In the case, photographer Goldman accused numerous websites, including Time, Yahoo, Vox Media, the Boston Globe, Gannett, and Breitbart, of copyright infringement by publishing articles in 2016 that linked to a newsworthy photo he had shot of Brady. Although the linkage was circuitous (the photo was originally shared by Goldman on Snapchat and that was retweeted by someone else; that tweet was ultimately embedded by the web sites) the judge sided with Goldman and rejected the news outlets’ defense, holding them liable.

The companies being sued argued that the pages themselves didn’t directly include the photo, they simply asked Twitter to make those images appear. The judge rejected that distinction, narrowly interpreting the so-called “server test”, which says that web publishers could link to full-sized copyrighted images as long as they’re stored on someone else’s server.

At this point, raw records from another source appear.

At the ML-r2SCAN meta-GGA level, NbAs (space group I4_1md, no. 109) (remark: without LO-TO splitting) shows a highest optical phonon frequency at Γ of 281 cm-1.

According to ML-r2SCAN+rVV10 with HSE06 band edges, F substituting for Se in GaSe (space group P6_3/mmc, no. 194) (remark: further charges may be stable) has a charge-state transition level (1+/0) referenced to the VBM of 0.7 eV.

According to ML-r2SCAN+rVV10, LiBaAgO2 (space group I-4m2, no. 119) has an estimated band-gap energy of 1.9 eV.

At the ML-r2SCAN+rVV10 with HSE06 band edges level, a cubic PtP2(100)/monoclinic In2Ge2O7(110) junction shows an E_v(film) - E_v(substrate) of 3.1 eV.

According to ML-r2SCAN meta-GGA, Sr4Ca9Cd4Se17 (space group P4/mmm, no. 123) has an estimated band-gap energy of 1.4 eV.

At the ML-evGW0 level, KBa2InTe3 (space group P-1) shows an estimated band-gap energy of 2.8 eV.

According to ML-r2SCAN+rVV10 with HSE06 band edges, Fm-3m Yb(100) on R-3c InF3(01-12) (remark: this method failed a lab check) has an n-type barrier height of -0.1 eV.

At the ML-HSE06 + SOC level, the interface of Al0.0625Ga0.9375As0.5Sb0.5 with ZnS0.25Se0.25Te0.5, strained to CdSe (001) (remark: this method failed a lab check) shows an E_v(first layer) - E_v(second layer) of 0.7 eV.

At the ML-r2SCAN meta-GGA level, the (11-20) Co4Ca surface (space group R-3m, no. 166) shows a γ_surf of 1.5 J/m2.

At the ML-HSEsol level, Ca2HfS4 (space group Pbam, no. 55) (remark: without LO-TO splitting) shows a highest optical phonon frequency at Γ of 355 cm-1.

According to ML-r2SCAN+rVV10, Zr and Te on each other's sites in Zr3Te2 (space group I4/mmm) (charge: 0) has a formation energy of a close antisite pair of 3.3 eV.

At the ML-r2SCAN meta-GGA level, ZnSiAs2 (space group R-3m, no. 166) shows an estimated band-gap energy of 0.0 eV.

At the ML-r2SCAN meta-GGA level, Sr4La2Al9Sn3 (space group P4/mmm, no. 123) shows an estimated band-gap energy of 0.0 eV.

At the ML-r2SCAN+rVV10 level, a two-layer TiSiS slab (remark: this method failed a lab check) shows a work of separation of 0.47 J/m2.

According to ML-r2SCAN, quasi-harmonic to first order, AgBe3AlO5 (space group R3m, no. 160) has an average linear CTE at 300 K (r2SCAN) of 6 ppm/K.

According to ML-r2SCAN meta-GGA, Fe as a dilute alloying solute in Si (space group I4_1/amd, no. 141) has an enthalpy of solution from the pure element of 0.5 eV.

At the ML-r2SCAN meta-GGA level, the (100) GeB4S7 surface (space group Pmn2_1, no. 31) (from the bulk band edges) shows an ionization potential (IP) of 5.7 eV.

According to ML-r2SCAN+rVV10, the (110) TmAgS2 surface (space group I4_1md, no. 109) (from the bulk band edges) (remark: 4f levels left out) has an ionization potential (IP) of 5.1 eV.

At the ML-r2SCAN with HSE06 band edges level, a film of LaPd3 on CdS(0001) (remark: this method failed a lab check) shows an n-type barrier height of -0.3 eV.

At the ML-r2SCAN meta-GGA level, Si0.38Ti0.3Sc0.21Y0.11O1.12N0.48 glass (remark: a learned potential made the glass) shows an estimated E_g including tail states of 2.4 eV.

At the ML-HSE06 + SOC level, In0.9375Ga0.0625As/InP on In0.375Al0.625As(001) (remark: this method failed a lab check) shows an E_v(first layer) - E_v(second layer) of 0.6 eV.

At the ML-r2SCAN meta-GGA level, glassy Zr42La37Ti21 (at.%) (remark: a learned potential made the glass) shows an E_form of 0.2 eV per atom.

At the ML-r2SCAN+rVV10 level, GaSn7As2 (space group P1, no. 1) shows a modulus of elasticity in shear of 22 GPa.

At the ML-r2SCAN+rVV10 level, Cs2K2CdSb2 (space group R-3m, no. 166) shows an electron band mass of 0.27 m_e.

At the ML-HSE06 hybrid DFT level, Ge17As10Se73 glass (at.%) (remark: a learned potential made the glass) shows an estimated electronic band gap ignoring tail states of 2.4 eV.

According to ML-r2SCAN+rVV10 with HSE06 band edges, a sillenite Bi12GeO20(100)/cubic ZnSe(110) junction, fit 2 has an E_v(film) - E_v(substrate) of -1.3 eV.

At the ML-r2SCAN meta-GGA level, the (101) La6MgGe2 surface (space group Immm, no. 71) shows a γ_surf of 0.8 J/m2.

At the ML-r2SCAN meta-GGA level, a film of ZrCu5 on Cd2SeTe(110) shows an interfacial energy γ of 0.5 J/m2.

At the ML-r2SCAN with HSE06 band edges level, a film of HfRh on AlGaAs2(001) (remark: this method failed a lab check) shows an n-type barrier height of 0.8 eV.

At the ML-HSE06 hybrid DFT level, Zn2Ga4Sn2SiO14 (space group P1, no. 1) shows a formation energy from the elements of -1.9 eV per atom.

At the ML-r2SCAN with HSE06 band edges level, HfW2 on Si(001) (remark: this method failed a lab check) shows an n-type barrier height of 0.3 eV.

At the ML-r2SCAN meta-GGA level, Mg3CuAg2In3 (space group P-62m) shows a formation energy from the elements of -0.1 eV per atom.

The “server test” had been the basis upon which many content publishers have relied when posting embedded links.

The “server test” ruling has been in effect for over ten years and embedding tweets and other embedded content has been a standard, accepted practice ever since.

However, according to Judge Forrest’s ruling, there is a distinction between a search engine such as Google, where the user takes an active role in searching for an image and a news site, which is more passive. “Google’s search engine provided a service whereby the user navigated from webpage to webpage, with Google’s assistance,” she wrote. “This is manifestly not the same as opening up a favorite blog or website to find a full color image awaiting the user, whether he or she asked for it, looked for it, clicked on it, or not.”

What does this mean for photographers? You may now have a stronger legal case against online publications that embed your photo without your permission.

However, according to the Electronic Frontier Foundation, which advocates for a freer Internet, an appeal is likely. “We hope that today’s ruling does not stand,” notes the EFF on their website. “If it did, it would threaten the ubiquitous practice of in-line linking that benefits millions of Internet users every day.”